Thursday, October 30, 2008

truth

The days when I write seem to vary. Sometimes I write Monday Wednesday and Friday and sometimes Sunday Tuesday and Thursday. I know that consistency has never been my strong suit. I bet you don't care what days I write this. You probably read it when you do. So, what I can say is that I usually write three times a week, except when I don't. Thanks. It always feels so good to speak my truth and stop pretending that I don't need to. When I speak my truth something relaxes in me. Pretending keeps me from being present, whatever I am pretending about. Often when I am pretending it is because I think that what I am feeling about something isn't OK. Then I project that on to other people and think that they will be judging me as I am. Often this is not the case. Other people rarely judge me in the same way I judge myself. If I am close enough to be safe with the person I think is judging me and do a reality check with them like this," I'm making up a story that you are judging that I am a flake because I keep changing when I am writing on this blog. Is that true?" Often the person I am projecting to be judging me, isn't thinking about me at all. Letting go of pretending and being willing to be present sometimes scares me. I feel afraid of being out of control. Somehow I have it wired together that if I keep myself tense and in control I will be safer. In reality when I am pretending not to be feeling what I am feeling, I am anxious and drained. I am very blessed that most of the people in my life are people I can be truthful with if I am willing to find a skillful way to express myself. I am very grateful. Telling the truth allows me to breathe deeper and relax. It takes so much less effort to be who I am than who I am not. It is more difficult when my truth involves being mad or sad or scared or some derivitive of that. Having the courage to speak the truth has created a deeper connection enough times that I trust it more.

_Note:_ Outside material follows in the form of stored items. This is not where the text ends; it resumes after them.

Calculated properties

compound & space group & theory & calculated VBM–CBM gap [eV] \\
\hline
I6LiNa2Sb & P4/m & hybrid DFT (HSE06) & 0.5 \\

Simulation summary

* TiC (Fm-3m), Zn migration by the vacancy mechanism, on C's site, paired with a vacancy of C: RPBE on r²SCAN geometries (remark: not checked against measurements; activation energies built on it missed their lab check) migration barrier in all three dimensions 2.62 eV, highest transition-state energy among the impurity hops, referenced to the ground-state impurity–vacancy complex 1.52 eV
* reduced-density amorphous InGaZnO4 (ρ = 4.75 g cm⁻³), Zn atom (bonded to 3 O; to 4 O without the defect; 2.49 Å from the defect) at an O vacancy holding one H (charge +1; as H on metal; the missing O was bonded to 2 In and 1 Zn; nearest metals In at 2.1 Å, Zn at 2.5 Å, In at 2.6 Å, Zn at 2.9 Å and Zn at 3.7 Å): HSE06 on r²SCAN geometries (remark: such values missed their lab check; a learned potential made the glass) electric quadrupole interaction constant C_Q(⁶⁷Zn) 58.7 MHz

Simulation summary

Q: What does LAK on r2SCAN geometries give for an O atom (bonded to 1 Ga and 3 Zn; 3.45 Å from the defect) at interstitial H (charge +1; as a hydroxyl; nearest metals In at 2.5 Å, Zn at 2.5 Å, Zn at 2.7 Å, Zn at 2.7 Å and In at 2.7 Å) in a-InGaZnO4 (cooling rate 270 K/ps) (remark: such values missed their lab check; a learned potential made the glass)?
A: The NQCC C_Q for ¹⁷O is -2.80 MHz.

Q: What does r2SCAN give for tantalum in an interstitial position (Ta_i) in monoclinic HfO2 (charge -1)?
A: The net Bader charge of one oxygen atom located 2.1 Å from the centre of the defect is -1.31 e, the average partial charge from Bader analysis of 3 oxygen atoms 2.2 Å away from the defect center is -1.33 e, the average partial charge from Bader analysis of 2 oxygen atoms 2.3 Å away from the defect center is -1.35 e, the Bader charge on a single Hf atom at 2.6 Å from the defect centre, the lower of 2 distinct values there is 2.24 e, the q_Bader(Hf) for one atom 2.6 Å from the defect center (higher of 2 distinct values at this distance) is 2.32 e and the Bader charge on a single Hf atom at 2.8 Å from the defect centre, the lower of 2 distinct values there is 2.38 e.

Task: estimate the PBEsol on HSE06 geometries result for a vacancy (V_Si) in Si (charge +1, spin 1/2, about D2d symmetry, nucleus: Si with 3 Si at 2.34 to 2.40 Å, with the most spin, mean of 4 alike) (remark: the ground state is unsure; may not be the lowest state of this charge; not fully relaxed; not the lowest state that a search found).
Answer: net spin within the atom's Voronoi cell 0.125 electrons

Task: estimate the optB88-vdW//rev-vdW-DF2 result for the reaction CHC(CH)O* + O* → CHC(C)O* + OH* on Ru(10-15) (remark: the same calculation in rev-vdW-DF2 missed its lab check).
Answer: energy barrier measured from the isolated adsorbed reactants 1.64 eV

Task: estimate the ωB97M-V/SMD//B3LYP-D4 result for the second transition state in the aqueous cleavage of the Si-N bond of Si(NH2)2F-NHSiH3 (a cluster model of silicon nitride) by F⁻ (1 further explicit water, etchant at 1 mol/L, associative path; at this point: Si-N breaks and H transfer).
Answer: Wiberg bond order between the central Si and the leaving N 0.07, charge of the central Si in Knizia's intrinsic atomic orbital scheme 1.92 e and IAO charge q(N) of the leaving atom -1.04 e

Task: estimate the HSE06 ΔSCF on r2SCAN+rVV10 geometries result for a Cl atom (bonded to Al; one of 3 alike) of intact adsorbed AlCl3 on (101) surface of α-cristobalite SiO2 bearing 2.4 trimethylsiloxy and 2.4 OH groups per square nanometer (coverage 0.61 per nm²) (remark: not checked against measurements; one of several forms of this termination).
Answer: chemical shift ΔEb of the chlorine 2p3/2 binding energy relative to chlorine bonded to aluminum in AlCl3 vapour -2.30 eV

Task: estimate the PBEsol on r2SCAN+rVV10 geometries result for a shorted capacitor of tetragonal (P4mm) BaTiO3 (001) between Ir(001) electrodes (16 cation planes thick, ending in TiO2 below and BaO above, fcc Ir strained to fit the film, abrupt single-domain model, polarized toward the top interface) (remark: the same calculation in HSE06 missed its lab check).
Answer: Φn (P pointing away from the interface) 0.30 eV, electron Schottky barrier height with polarization pointing toward the interface 0.76 eV, hole barrier Φh at the interface with negative bound polarization charge 1.53 eV and hole injection barrier at the electrode to which the polarization points 1.07 eV

Task: estimate the scalar-relativistic Hartree-Fock result for an isolated Cu⁰–Ta⁰ atom pair (lowest electronic state found, relative to the separate atoms) (remark: not checked against measurements; lacks spin-orbit coupling, which matters here).
Answer: E_int at R = 1 Å 144.7 eV, E_int at R = 1.1 Å 89.31 eV, E_int at R = 1.2 Å 55.92 eV, E_int at R = 1.3 Å 35.68 eV, E_int at R = 1.4 Å 23.34 eV and E_int at R = 1.5 Å 15.69 eV

Task: estimate the DD-PBE0 on HSE06 geometries result for titanium-site copper (Cu_Ti) in antiferrodistortive SrTiO3 (charge -1, spin 1, about C1 symmetry, nucleus: Sr with 12 O at 2.67 to 2.87 Å, 3.34 Å from the atom with the most spin, mean of 6 alike) (remark: some of the distortion may be the host's own; the isotropic part lacks core polarization).
Answer: strontium-87 Fermi-contact hyperfine coupling 0.47 MHz and axial part (A∥ − A_iso)/2 of the ⁸⁷Sr hyperfine interaction -0.04 MHz

Q: What does HSE06 + one-dimensional multiphonon theory give for a hydrogen–vacancy defect pair (H_i–V_Ga) in GaN (net spin 2 μB at charge 0 and 1 μB at charge -1) (remark: the spin is unsure; the carrier changes its orbital on the way; other routes probably dominate; such values missed their lab check badly, and real capture can be far faster)?
A: The direct multiphonon hole capture cross-section at 300 K, charge state -1 is 3.4e-18 cm², the direct multiphonon hole capture cross-section at 150 K, charge state -1 is 3.4e-18 cm², the direct multiphonon hole capture cross-section at 450 K, charge state -1 is 5.6e-18 cm², the Cp (300 K, direct multiphonon capture, defect charge q = -1 before capture) is 3.4e-11 cm³/s and the local Arrhenius activation energy of the cross-section for capturing a hole at charge -1, near 300 K is 0.02 eV.

Q: What does r2SCAN ΔSCF give for a metal with a share of the trapped electrons at an O vacancy (charge 0) in amorphous In-Ga-Zn-O (In:Ga:Zn = 1:2:1) (remark: not checked against measurements; a learned potential made the glass; some sites include a lasting rearrangement of the glass)?
A: The Ga 2p binding energy minus its mean value in the defect-free film (averaged over 19 Ga sites) is -0.33 eV, the Ga 2p BE shift vs. the defect-free film's Ga mean (lowest of 19 Ga sites) is -0.78 eV, the shift in Ga 2p core-electron binding energy (ΔCEBE) from the Ga average of the film without defects, maximum of 19 gallium sites is 0.04 eV, the 1σ scatter in ΔEB(Ga 2p) over 19 sites where the atom is Ga is 0.25 eV, the In 3d binding energy minus its mean value in the defect-free film (averaged over 11 In sites) is -0.43 eV and the In 3d BE shift vs. the defect-free film's In mean (lowest of 11 In sites) is -0.93 eV.

Task: estimate the rev-vdW-DF2 result for an ordered monolayer of the alcohol C12H26O (R-OH → RO* + H*, R = dodecyl, H* on a surface anion) on ZrO2(-111) (monoclinic, clean surface) (4.51 molecules per nm², 2 per cell) (remark: not checked against measurements; protons moved, so the layer isn't quite the equation's product).
Answer: grafting energy per molecule from the vapour onto the ungrafted surface (favourable when negative) -2.19 eV and ΔE_rxn per unit area (vs uncoated surface + gas, negative if exothermic) -9.9 eV/nm²

Task: estimate the transition-state theory on optB88-vdW//r2SCAN+rVV10 result for the reaction MoOCl4 → MoOCl3* + Cl* at a full inhibitor layer of bis(dimethylamino)dimethylsilane (bound by SiMe2(NMe2)2 → SiC6H17N2* + ½ H2; 2.0 per nm²) on Mo (110), bare (1.54 nm² cell, gas at 10 Pa) (remark: not checked against measurements; an upper limit; the inhibitors move aside, over an unknown barrier; with estimated vibrations).
Answer: base-10 logarithm of the reactive sticking coefficient, 400 °C 0.0

Q: What does RPBE ΔSCF on r2SCAN+rVV10 geometries give for a C atom (bonded to 3 H and C) of intact adsorbed EtSH on pristine NiSi(010) in the Pnma setting with b as the smallest lattice parameter (coverage 0.89 per nm²) (remark: its lab check passed, but had no case like this; the thin slab distorts; the surface is metastable, as it has a lower form; at best metastable, as a reacted form is lower; the hole is probably overscreened in this small cell)?
A: The C 1s core-level binding energy (CLBE, Fermi-level reference, aligned to one measured peak) is 285.18 eV.

Task: estimate the r2SCAN+rVV10//rev-vdW-DF2 result for adsorbed NH3 on the Al/Sc-terminated (111) surface of Al3Sc (1.16 nm² cell) (remark: not checked against measurements).
Answer: mean energy of adsorption per adsorbed species at 0.9 nm⁻² (more negative = stronger binding, zero = unbound) -1.11 eV, mean energy of adsorption per adsorbed species at 3.4 nm⁻² (more negative = stronger binding, zero = unbound) -0.96 eV, mean energy of adsorption per adsorbed species at 4.3 nm⁻² (more negative = stronger binding, zero = unbound) -0.79 eV and mean energy of adsorption per adsorbed species at 5.2 nm⁻² (more negative = stronger binding, zero = unbound) -0.66 eV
DFT results

revPBE+D3(BJ) predicts that Al substituting for Sn in SnSi3C4 (space group P-43m) (1 in 8) has a maximum spin magnetic moment on a single atom of 0.034 μ_B.
GGA-PBEsol gives Cl-site Se in rocksalt KCl (space group Fm3̄m) (1 in 16) (remark: doubtful) a maximum spin magnetic moment on a single atom of 0.688 μ_B.
GGA-PBE predicts that monoclinic NaV₂O₄ (sodium vanadium oxide) (space group P2/m) has a maximum spin magnetic moment on a single atom of 1.181 μ_B.
GGA-PBE predicts that monoclinic CdMnO₂ (cadmium manganese oxide) (space group C2/m) has a maximum spin magnetic moment on a single atom of 4.350 μ_B.
r2SCAN meta-GGA predicts that a sheet of CrCoS2Br2 has a maximum spin magnetic moment on a single atom of 2.983 μ_B.
r2SCAN meta-GGA gives a neutral Sb-on-Te antisite (site 2 of 5) in Ge2Sb2Te5 (space group Cm) (36-atom cell) a maximum spin magnetic moment on a single atom of 0.308 μ_B.
GGA-PBE gives the (010) facet of monoclinic Na₂CoSnO₄ (sodium cobalt tin oxide) (space group C2/m) (7.9 Å film) a maximum spin magnetic moment on a single atom of 2.482 μ_B.
rSCAN gives monoclinic CrCl₃ (chromium chloride) (space group C2/m) a maximum spin magnetic moment on a single atom of 2.774 μ_B. In the lab, CrCl3 (R-3) shows an ordered moment of 2.86 μB (single crystal, for Cr, 5.5 K, single-crystal neutron diffraction).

## InAlO3 [No. 161], uniaxial strain ∥ [1-100]: +1.5%, transverse dimensions constant
GGA-PBEsol results
strain energy: 2.383 meV atom⁻¹
uniaxial stress (tension positive): 5.399 GPa

## DyTlSeTe [No. 160]
MACE-MPA-0 (machine-learned potential) results
lowest optical-branch frequency at the BZ center (negative for an imaginary mode): 37.87 cm^-1

## SnSi5C4Ge2 [No. 156]
GGA-PBEsol results
mean density of states in a window of roughly ±0.4 eV centred on EF: 0.185 states/eV per atom

## PdIrGe [No. 194], P = 8 GPa
PET-MAD-S 1.6 (machine-learned potential) results
cell volume per atom: 14.0 Å3/atom

## SnSi3CGe3 [No. 8], -1.5% (010) biaxial strain
PET-OMAD-S (machine-learned potential) results
cell volume per atom: 19.0 Å3/atom

## HfTi3AlN3 [No. 164], +1% strain applied along the [0001] axis
CHGNet 0.3.0 (machine-learned potential) results
cell volume per atom: 12.1 Å3/atom

## Fe3MnB2 [Fmm2]
GGA-PBE results
total magnetic moment per atom: 1.06 μ_B/atom

## SnSi5 [No. 11], +2% (001) biaxial strain
GGA-PBEsol results
remark: doubtful: the gap is so narrow that the bands may be inverted
orientationally averaged effective hole mass (harmonic average): 0.227 m_0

DFT results

r2SCAN on r2SCAN+rVV10 geometries run on pristine NiAl(110), surface Al atom (bonded to 6 Ni and 4 Al, and to N of the adsorbate; 0.1 Å above the adsorbate-free surface's top heavy atom) beside intact adsorbed NO, coverage 1.08 per nm² finished: ground-state Bader charge of Al = 1.74 e, final-state Bader charge of Al, including the core-hole charge = 0.56 e
r²SCAN run on sapphire (Al2O3), C-on-O substitution neighboring a C-on-O substitution, charge -2 finished: net Bader charge of one aluminum atom located 1.6 Å from the centre of the defect = 2.43 e, net Bader charge of one aluminum atom located 2.2 Å from the centre of the defect = 2.47 e, mean Bader charge on 2 Al atoms at 2.3 Å from the defect centre = 2.46 e, net Bader charge of one aluminum atom located 2.4 Å from the centre of the defect = 2.45 e, net Bader charge of one oxygen atom located 2.5 Å from the centre of the defect = -1.67 e, mean Bader charge on 3 O atoms at 2.6 Å from the defect centre = -1.69 e
r2SCAN on r2SCAN+rVV10 geometries run on bare RuAl(110), surface Al atom (bonded to 6 Ru and 4 Al, and to C of the adsorbate; level with the adsorbate-free surface's top heavy atom) beside intact adsorbed CH2, coverage 1.00 per nm² finished: ground-state Bader charge of Al = 1.92 e, final-state Bader charge of Al, including the core-hole charge = 0.63 e
r2SCAN on r2SCAN+rVV10 geometries run on bare AlN(10-10), surface Al atom (bonded to 3 N, and to C of the adsorbate; 0.2 Å above the adsorbate-free surface's top heavy atom) beside reacted SiHMe3 (split into C2H7Si (on Al and N) and CH3 (on Al)), coverage 1.08 per nm² (remark: other products may be lower) finished: ground-state Bader charge of Al = 2.37 e, final-state Bader charge of Al, including the core-hole charge = 2.57 e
Computed values

## Hg4InGa7O16 in R-3m
r²SCAN+rVV10 results
energy above the lowest-energy combination of other phases: 38 meV atom⁻¹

transition-state theory on rev-vdW-DF2//r²SCAN+rVV10 predicts that the reaction [C2H3O2]* + Hf(MeCp)2Me(OMe) → Me* + [C2H3O2]Hf(MeCp)2(OMe) (Hf(MeCp)2Me(OMe) = methoxo(methyl)bis(methylcyclopentadienyl)hafnium) at a full inhibitor layer of acetic acid (bound by AcOH + OH* → C2H3O2* + H2O; 3.4 per nm²) on amorphous SiO2 with 4.1 OH/nm² (1.45 nm² slab cell, gas phase at 10 Pa) (remark: not checked against measurements; an unconfirmed saddle; one patch of a glass that a learned potential made; the slab has a lower form; with estimated vibrations) has a log10 of the first-order rate constant for reaction of the adsorbed species, in s⁻¹, at 250 °C of -6.4. transition-state theory on rev-vdW-DF2//r²SCAN+rVV10 predicts that the reaction [C2H6N]* + Ru(EtCp)(dmpd) → dmpd* + [C2H6N]Ru(EtCp)* (Ru(EtCp)(dmpd) = (2,4-dimethylpentadienyl)(ethylcyclopentadienyl)ruthenium) at a full inhibitor layer of bis(dimethylamino)dimethylsilane (bound by SiMe2(NMe2)2 → SiC4H12N* + C2H6N*; 1.1 per nm²), less one molecule per cell, on pristine (100) surface of TiN (1.78 nm² slab cell, gas phase at 10 Pa) (remark: not checked against measurements; a structure isn't fully relaxed; from a constrained structure, not a true saddle; its electronic state is in doubt; with estimated vibrations) has a log10 of the first-order rate constant for reaction of the adsorbed species, in s⁻¹, at 250 °C of -24.1. transition-state theory on ωB97M-V//r²SCAN+rVV10 gives the reaction HfCp2Me2 → Hf(C5H5)2Me* + Me* (HfCp2Me2 = bis(cyclopentadienyl)dimethylhafnium) on amorphous HfO2 with 6.7 OH/nm² (1.19 nm² slab cell, gas phase at 10 Pa) (remark: r2SCAN+rVV10 missed its lab check on sticking probabilities; a lower path may exist; one patch of a glass that a learned potential made; with estimated vibrations) a log10 of the first-order rate constant for reaction of the adsorbed species, in s⁻¹, at 250 °C of -1.2. transition-state theory on optB88-vdW//r²SCAN+rVV10 gives the reaction HfCl4 → HfCl3* + Cl* at a full inhibitor layer of diethyl disulfide (bound by Et2S2 → 2 C2H5S*; 2.7 per nm²) on bare W(110) (1.48 nm² cell, gas at 10 Pa) (remark: not checked against measurements; from a constrained structure, not a true saddle; the inhibitors move aside, over an unknown barrier; the top may be a constrained point on the way into the layer; with estimated vibrations) a log10 of the first-order rate constant for reaction of the adsorbed species, in s⁻¹, at 250 °C of 7.9. transition-state theory on optB88-vdW//r²SCAN+rVV10 predicts that the reaction N-H* + Hf(NMe2)4 → N-Hf(NMe2)3* + HNMe2 (Hf(NMe2)4 = tetrakis(dimethylamido)hafnium) at a full inhibitor layer of butanoic acid (bound by nPrCOOH + NH2* → C4H7O2* + NH3; 4.3 per nm²) on a-Si3N4 with an areal density of 4.3 per nm² for NH2 and 4.3 per nm² for NH (1.16 nm² slab cell, gas phase at 10 Pa) (remark: not checked against measurements; from a constrained structure, not a true saddle; its edge-sharing tetrahedra may be unusually reactive; one patch of a glass that a learned potential made; the slab has a lower form; with estimated vibrations) has a log10 of the first-order rate constant for reaction of the adsorbed species, in s⁻¹, at 250 °C of -40.7. transition-state theory on rev-vdW-DF2//r²SCAN+rVV10 gives the reaction GaCl3 → GaCl2* + Cl* on amorphous Al2O3 with 7.2 OH/nm² (1.11 nm² slab cell, gas phase at 10 Pa) (remark: this method missed its lab check on sticking probabilities; a higher saddle may lie on the way; includes a surface proton's move; one patch of a glass that a learned potential made; other bonds change too; the slab has a lower form) a log10 of the first-order rate constant for reaction of the adsorbed species, in s⁻¹, at 250 °C of 7.9. transition-state theory on optB88-vdW//r²SCAN+rVV10 gives the reaction Hf(NO3)4 → HfN4O12* (with its ring open) at a full inhibitor layer of butanethiol (bound by BuSH → C4H9S* + ½ H2; 5.7 per nm²), less one molecule per cell, on pristine Ru(0001) (1.57 nm² slab cell, gas phase at 10 Pa) (remark: not checked against measurements; from a constrained structure, not a true saddle; the adsorbed precursor is ionized, so this holds only at about one per cell; the inhibitors move aside, over an unknown barrier; the top may be a constrained point on the way into the layer; with estimated vibrations) a log10 of the first-order rate constant for reaction of the adsorbed species, in s⁻¹, at 250 °C of 12.4. transition-state theory on optB88-vdW//r²SCAN+rVV10 predicts that the reaction [C8H20NSi]* + HfCp(NMe2)3 → NMe2* + [C8H20NSi]Hf(C5H5)(NMe2)2* (HfCp(NMe2)3 = (cyclopentadienyl)tris(dimethylamido)hafnium) at a full inhibitor layer of butyl(dimethylamino)dimethylsilane (bound by SiMe2(nBu)(NMe2) → SiC8H20N* + ½ H2; 1.3 per nm²), less one molecule per cell, on pristine Cu(111) (1.48 nm² slab cell, gas phase at 10 Pa) (remark: not checked against measurements; from a constrained structure, not a true saddle; with estimated vibrations) has a log10 of the first-order rate constant for reaction of the adsorbed species, in s⁻¹, at 250 °C of -13.6.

Computed values

We ran LDA on the (100) surface of In3Se2 (Fdd2) (12.1 Å film) (remark: doubtful) and found that its work function Φ is 4.86 eV.
We ran PBEsol on a (100)-oriented tetragonal PdWNb6 surface (I4/mmm) (4.6 Å film) and found that its work function Φ is 4.37 eV.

First-principles data

| compound | space group | system | theory | magnetic moment [μB/atom] |
|---|---|---|---|---|
| cubic BaSrNiWO6 | F-43m, No. 216 | - | r²SCAN | 0.2 |
| trigonal CsVMo2O8 | P-3m1, No. 164 | under 2 GPa | HSE03 | 0.2 |
| tetragonal La2ScFeO6 | P4/mmm, No. 123 | under 9 GPa | PBE | 0.2 |
| Fe3Pt4Ni5 | Pmmm | +2.4% uniaxial strain along [001] | PBEsol | 1.1 |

Sometimes it's fun to experiment and tell the truth to a new person. It doesn't have to be a monumental truth. Only the kind of thing that I would think, "I can't say that!" Like the other day I talked about politics with my dentist. I didn't get the outcome I thought I wanted and I felt good about speaking my truth. It was an opportunity to open to someone else's different truth. If I hide my truth I don't get to widen my viewpoint to different truths or feel validated for my own. In this election I have been able to talk about politics more openly than before. If I can validate my truth from the inside rather than looking for external validation, it is safer to tell my truth and easier to discern who is an appropriate recipient. It seems important to begin to recognize pretending. In my case, my mouth feels pursed, my breathing is shallow, I feel rushed and tense. Sometimes it is also important not to tell the truth and to keep pretending. A conscious choice supports my growth the most. What do you pretend about and when? Would you be willing to notice? Who do you feel safe telling the truth to? Would you be willing to acknowledge yourself and them?